Actually the double precision performance always is at 1/2th the performance of single precision.

The GeForce has it’s SP to DP capped to 8:1 instead of this regular 2:1.

A GTX580 has 512 “CUDA cores” running with 1544 MHz, 3GB VRAM and costs around 400 Euro

A compareable Tesla C2050 has 448 “CUDA cores” running with 1150MHz, 3GB VRAM and costs around 1800 Euro

So each Streaming Multiprocessor of a GF110 contains 32SPs (Shader Processor or commonly Unified Shader) and 4SFUs (Special function untis)- for the GF114/116/118 its 48SPs and 8SFUs.

Each SP can do two SP FMA (Fused Multiply-Add) operations per clockcycle, a SFU can do up to four operations SF per clockcycle.

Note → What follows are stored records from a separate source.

First-principles data

r²SCAN run on Ag3Li2KO6 (space group C2/m) (remark: doubtful) finished: reciprocal of the direction-averaged inverse hole effective mass = 3.724 m₀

Calculated properties

tetragonal AlVPd2 in P4/mmm by r2SCAN → ρλ perpendicular to the c-axis 7.692 10⁻¹⁶ Ω m², bulk resistivity × MFP, c direction 8.973 10⁻¹⁶ Ω m²
Mo2GaC in P-6m2 by r2SCAN → E_f -0.09 eV atom⁻¹
trigonal TaTi2SiC4 in P3m1, -2.4% axial strain in the [0001] direction by HSEsol → N(E) within ~0.2 eV of EF 0.187 states/eV per atom, ΔE vs. the undeformed cell 4.739 meV atom⁻¹, σ (uniaxial, tension positive) -4.900 GPa
hexagonal AgAuAl2O4 in P-6m2, +3% axial strain in the [0001] direction by r2SCAN → average strain perpendicular to the loading direction -0.519 %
First-principles data

| Crystal | Space group | Functional | Result |
|---|---|---|---|
| GaGeSr | Imm2 | r2SCAN meta-GGA | Sr 4d partial density of states at the Fermi level per eV per Sr atom 0.49; Ga 4s partial density of states at the Fermi level per eV per Ga atom 0.062; Ga 4p partial density of states at the Fermi level per eV per Ga atom 0.28; Ge 4s partial density of states at the Fermi level per eV per Ge atom 0.049; Ge 4p partial density of states at the Fermi level per eV per Ge atom 0.18 |
| Ca2RuIr3Ge4 | P-4m2 | r2SCAN meta-GGA | Ca 3d partial density of states at the Fermi level per eV per Ca atom 0.25; Ru 4d partial density of states at the Fermi level per eV per Ru atom 0.56; Ir 5d partial density of states at the Fermi level per eV per Ir atom 0.43; Ge 4s partial density of states at the Fermi level per eV per Ge atom 0.050; Ge 4p partial density of states at the Fermi level per eV per Ge atom 0.32 |
| BiCZr2 | R-3m | r2SCAN meta-GGA | Zr 4d partial density of states at the Fermi level per eV per Zr atom 0.64; C 2p partial density of states at the Fermi level per eV per C atom 0.055; Bi 6s partial density of states at the Fermi level per eV per Bi atom 0.016; Bi 6p partial density of states at the Fermi level per eV per Bi atom 0.52 |
| Pt4ScSn3Sr2 | P-4m2 | r2SCAN meta-GGA | Sr 4d partial density of states at the Fermi level per eV per Sr atom 0.43; Sc 3d partial density of states at the Fermi level per eV per Sc atom 0.71; Pt 5d partial density of states at the Fermi level per eV per Pt atom 0.27; Sn 5s partial density of states at the Fermi level per eV per Sn atom 0.038; Sn 5p partial density of states at the Fermi level per eV per Sn atom 0.53 |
First-principles data

Task: estimate the r2SCAN with spin–orbit coupling result for CdSrSbH (#156).
Answer: valence-band spin-orbit splitting ΔSO 0.51 eV, spin splitting of the valence band 0.00 meV and CB spin splitting 19 meV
Simulation summary

SnRh3(111) surface (Pm-3m, No. 221), 9.0-Å-thick slab; HSE06; calculated band-gap energy: 0.00 eV
SrCuP (P-6m2), (11-20) surface, 10.1 Å film; PBEsol (remark: doubtful: the gap is so narrow that the bands may be crossed or inverted); calculated band-gap energy: 0.10 eV
CdSrBaAs2(100) surface (Cmc21, No. 36), 9.0-Å-thick slab; r²SCAN+D4; calculated band-gap energy: 0.91 eV
ordered BaCd0.5Zn0.5OS(11-20) surface (P3m1, No. 156), 10.2-Å-thick slab; r²SCAN+rVV10; calculated band-gap energy: 2.65 eV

r²SCAN+rVV10 predicts that orthorhombic BiMgCs (No. 62) has a minimum anti-site pair energy of 1.76 eV. r²SCAN+rVV10 predicts that a (112) slab of orthorhombic AgBa₂O₃ (No. 71) has a specific surface energy of 0.92 J/m^2. r2SCAN meta-GGA predicts that hexagonal Zr₅Sb₃N (No. 193) has a formation energy of -1.05 eV per atom. r2SCAN meta-GGA gives a (110) slab of cubic Au₁₂Ti (No. 204) a work function Φ of 4.73 eV. DFT (PBEsol) gives RbZn4SbTe3O16 (P2/m) a ⟨γ⟩_Wulff of 0.39 J/m^2, a fractional area of the dominant set of symmetry-equivalent faces on the Wulff polyhedron of 41 %, an equilibrium morphology flatness of 1.41, an elongation of the crystal's equilibrium form of 2.78 and an energy of formation for a particle 5 nanometres in size of -1.218 eV per atom. r2SCAN meta-GGA gives rhombohedral TiAlLaBaO₆ (No. 146) a formation energy of -3.47 eV per atom. HSE06 hybrid DFT predicts that Er2V2O7 (Fd-3m) (remark: 4f moments left out) has a net magnetization of 0.18 μ_B/atom. r2SCAN meta-GGA predicts that orthorhombic Sr₆GeAsN₂ (No. 31) (remark: the magnetic order is undecided) has a site magnetic moment (max.) of 0.14 μ_B, a Js of 0.02 T, an absolute value of the spin polarization at EF of 38 % and an energy by which FM order is favored over the best competing order of 1 meV per magnetic atom.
Simulation summary

Formula  Symmetry  Case  Theory  Remark  Substitution energy [eV]
TaW2N3  P-6m2  C substituting for N (next to 6 W), 1 in 12  rVV10  doubtful: it includes the strain energy of another functional's geometry  -0.63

Calculated properties

According to DFT (LDA), cubic Ba1 Nb2 O6 Sr1 in Fm-3m (remark: doubtful: the cell and its end members may not have kept one structure) has an energy of mixing from BaNbO3 and SrNbO3 in the Pm-3m structure of 2.766 meV/atom.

First-principles data

Li2Cr5(PO4)4 (P-1) | r2SCAN+U | volume: 12.0 Å^3/atom
RhIr2Sn4 (R-3m, #166) | r²SCAN | volume: 20.3 Å^3/atom
SrLa3Al2 (Pmc21) | r²SCAN | volume: 31.8 Å^3/atom
Ca2Mg2PuN4 (C2/m, #12) | r²SCAN | volume: 15.2 Å^3/atom
SrCa2YbSb2O (I4mm, #107) | r2SCAN+rVV10 | volume: 26.2 Å^3/atom
Ni15AlGe4 (P4/mmm, #123) | r²SCAN | volume: 11.0 Å^3/atom
Sc3Fe7B2 (R-3m, #166) | r²SCAN | volume: 12.7 Å^3/atom
Zr2Pd9In (I4mm, #107) | r²SCAN | volume: 16.0 Å^3/atom
Rb2Ag2F7 (P-1, #2) | r²SCAN | volume: 20.5 Å^3/atom
La2MgPd4Zn3 (P-4m2) | r²SCAN | volume: 19.7 Å^3/atom
ScFeNi2C (P4/mmm, #123) | r²SCAN | volume: 11.5 Å^3/atom
Tl3PaI2Cl6 (C2/m, #12) | r2SCAN+rVV10 | volume: 35.8 Å^3/atom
DFT results

[r2SCAN+D3(BJ)-ATM] tetragonal Sr4PBiO [No. 107]: mean electron effective mass = 0.27 electron masses
[GGA-PBEsol] tetragonal MgAuZn2Se4 [No. 121]: formation energy = -0.5 eV per atom
[r2SCAN+D3(BJ)-ATM] trigonal LiIrSe2 [No. 164], keeping the LiIrS2 lattice: theoretical smallest direct gap = 1.183 eV
[MACE-MPA-0 (machine-learned potential)] BeCu2I4 [I-42m]: formation energy = -0.5 eV per atom
[GGA-PBEsol] cubic Ba2LuPO6 [No. 225]: formation energy = -2.9 eV per atom
[HSE] Ag6As2O6SeS [R3]: theoretical smallest direct gap = 1.732 eV
[r²SCAN] CuIn2SnBi [P3m1], on the lattice of AuIn2SnBi: density of states within about 0.2 eV of the Fermi level = 0.479 states/eV per atom
[r2SCAN-L] tetragonal TiTaZrAl5 [No. 123]: volume = 17 Å³ per atom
- Mg₂RhAu (space group #123), neutral Mg-on-Rh antisite defect, periodic cell with 32 atoms: r²SCAN density of electronic states g(E) within roughly 0.4 eV on either side of the Fermi level 0.291 states/eV per atom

So the theoretical guesstimation according to nvidia is FLOPS FMA(SP) = Shaderfrequency[GHz]*shadercount*2

–

Now the math:

GTX580 = 1.544*512*2 = 1581.056 GFLOPS FMA

C2050 = 1.150*448*2 = 1030.400 GFlops FMA

The numbers nvidia specifies for the cards are:

The GTX580 has a 1581 GFLOPS FMA single precision performance.

The C2050 has a 1030 GFLOPS FMA single precision performance.

That single precision floating point perfomance is what Cycles, Octane or Luxrenders OpenCL uses.

Not hard to see that the Tesla only performs at 2/3 of the GeForce’s speed.

It’s different with double precision though.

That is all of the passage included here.